Use of the fictional word ir-regardless. No such damn word! It is "regardless." Seriously...how hard is some of this stuff?
and the people who try to use really big or irregular words that don't truly understand what they mean, hoping the people they are talking to don't have a clue either and think the speaker is smarter because of it. Obama is a perfect example...well his writers are I guess.
I used to use ir-regardless. Someone pointed it out to me once. That was all it took.
police officers not understanding that peeing on things with your dog to claim them as our own is a socially acceptable form of bonding
People who quote movies
People who are intollerant of other cultures
The Dutch
[Tooth]
This state is f*cked because of the Californicators.
I grew up in Califonia and my family relocated in the late 90's. They came here seeking a better life and would always talk about how great things are here and how much better things are than California.
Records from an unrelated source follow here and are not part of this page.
- AlGaAsSb (P3m1, trigonal): GGA-PBEsol (remark: without LO-TO splitting) highest optical phonon frequency at Γ 353 1/cm
- Hg4SSe2Te (R3m): r²SCAN a-axis length 4.401 Å, c-axis length 43.20 Å, density 7.700 g/cm^3, mean nearest-neighbor separation 2.658 Å, min. Te–1NN distance 2.790 Å, longest Te bond length in the first coordination shell 2.833 Å
- magnesium tin zinc oxide (MgSn3Zn2O6) (Cmm2, orthorhombic): r²SCAN+D3(BJ) average volume per atom 17.3 A^3/atom
- Hg2CdS2Se (Cmc2_1, orthorhombic), at 4.5 GPa: HSE theoretical minimum direct energy gap 0.954 eV
- Cu4Cd3GeBi4 (P-43m, cubic): PET-OMAD-S (machine-learned potential) (remark: without LO-TO splitting) highest optical phonon frequency at Γ 155 1/cm
- TiMoCo (P3m1), on the lattice of WMoCo: PBEsol+DMFT theoretical bandgap energy 0.00 eV
- La2PAs (Imma, orthorhombic): PET-OMat-S (machine-learned potential) formation enthalpy -1.57 eV per atom
- CaFeIrGe2 (F222), F222 order: HSE theoretical bandgap energy 0.00 eV
- C14H14B2N2O12Pt (P-1, triclinic), at 3 GPa: rVV10 softest optical mode frequency at q = 0 (negative if unstable) 43.33 1/cm
- AlGaPbBr6 (R3): HSE06+D3(BJ) theoretical minimum direct energy gap 3.623 eV
- Hf3RhMn2Al3 intermetallic (P-62m, hexagonal): GGA-PBEsol formation enthalpy -0.45 eV per atom
- Al3Ga4P3As4 (Imm2, orthorhombic): GGA-PBEsol conduction-band effective mass 0.27 mₑ
- PbCu2S2Te (Imm2, orthorhombic), at 1.5 GPa: GGA-PBEsol (remark: doubtful) length of lattice vector b 13.41 Å, c-axis length 5.157 Å
- OsInO4 (P21/c): r²SCAN total magnetic moment per atom 0.42 μB/atom
- manganese disulfide (MnS2) (R-3m, rhombohedral): r²SCAN+rVV10+SOC maximum atom-resolved spin moment 3.151 Bohr magnetons, maximum absolute local orbital moment 0.001 Bohr magnetons; vs measured: MnS2 (Pa-3): ordered moment = 5 μB (for Mn, 4.2 K)
- BaGe3O4 (P-62c, hexagonal): GGA-PBEsol theoretical minimum direct energy gap 2.072 eV
- LuBiC3N6 (R3), -2% biaxial strain in the (0001) plane: r²SCAN average volume per atom 15.8 A^3/atom
- ZnCoSr2O2S2 (P3m1, trigonal): PBE0 total magnetic moment per atom 0.38 μB/atom
- Ru2CoPt4Cu intermetallic (P4/mmm, tetragonal): r²SCAN total magnetic moment per atom 0.78 μB/atom
- magnesium vanadium oxide (MgV2O4) (I4_1/amd, tetragonal), at 10 GPa: GGA-PBEsol maximum atom-resolved spin moment 1.485 Bohr magnetons; vs measured: MgV2O4 (I41/amd) at ambient pressure: ordered moment = 0.7 μB (for V, neutron diffraction)
- gamma-manganese sulfide, at 1.5 GPa: HSE (remark: not the ground state) maximum atom-resolved spin moment 4.505 Bohr magnetons; vs measured: MnS (wurtzite, P63mc) at ambient pressure: ordered moment = 5 μB (for Mn)
- Ga2SeS (Cm, monoclinic): rev-vdW-DF2 average volume per atom 23.2 A^3/atom
- lanthanum rhodium thallium silicide (LaRhTl4Si2) (P4/mmm, tetragonal): HSE C44 24.68 GPa, Poisson's ratio (Hill) 0.405
- ZnPt4Ni2Pd2 intermetallic (Imm2, orthorhombic): PET-OMat-S (machine-learned potential) formation enthalpy -0.16 eV per atom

It's been well over a decade now and I see what the influx of Californication has done. Everyone "wants" a better life; hence the reason they came here and yet everyone is now voting the same way they did when they were in California that resulted in California becoming the shit hole it was and the SUPER shithole it has become.
This leads back to my pet peeve of minority and entitlement programs. They are the downfall of not just California and Colorado but the downfall of mankind and civilized society.
10 points for DFBrews' funny!
right on !!![Beer]
One of many pet peeves is the excessive use and desire to use and have items with the word " tactical ". Really ? You mean to tell me that the fat ass that has not seen his own pecker in years , honestly needs anything tactical ?? Try this for tactical , run up a flight of stairs , climb a fence or do anything towards being in shape. And if you were so concerned about being tactical , start with reading about tactics . Maybe after you get a books under your belt you will realize that being truly tactical has nothing to do with a rail on your glock !!!!
1) Police for the most part. Yeah yeah I know there are some cool ones out there but I never run into them.
2) Car troubles
3) Entitled ethnic/religious/political groups or individuals
4) When I get on the light rail and it looks like a church. Everybody's head is bowed and they're engrossed in their phone with a fascination akin to that of a biblical scholar or scientist.
5) AND THE WESTBORO BAPTIST CHURCH!
http://s3.postimage.org/1przshmer/angry_face.jpg
I searched for this thread to post a pet peeve, but completely forgot what it was. It peeves me when that happens.
I guess I can say that I hate waiting to hear about a job.
The prefix man.
Man-cave, man-law, man up, man-scaping. It makes you sound like a boarder line, uncomfortable with your sexuality, bud light drinking retard.
Bloody noses, you made me bleed my own blood.
Hot dog served on cold buns.
People who follow me around their fucking small store like I'm going to steal some shit, and pretend like they're not. Not all mexicans in hoodies steal, although most do.
Mexicans in hoodies who steal. See above.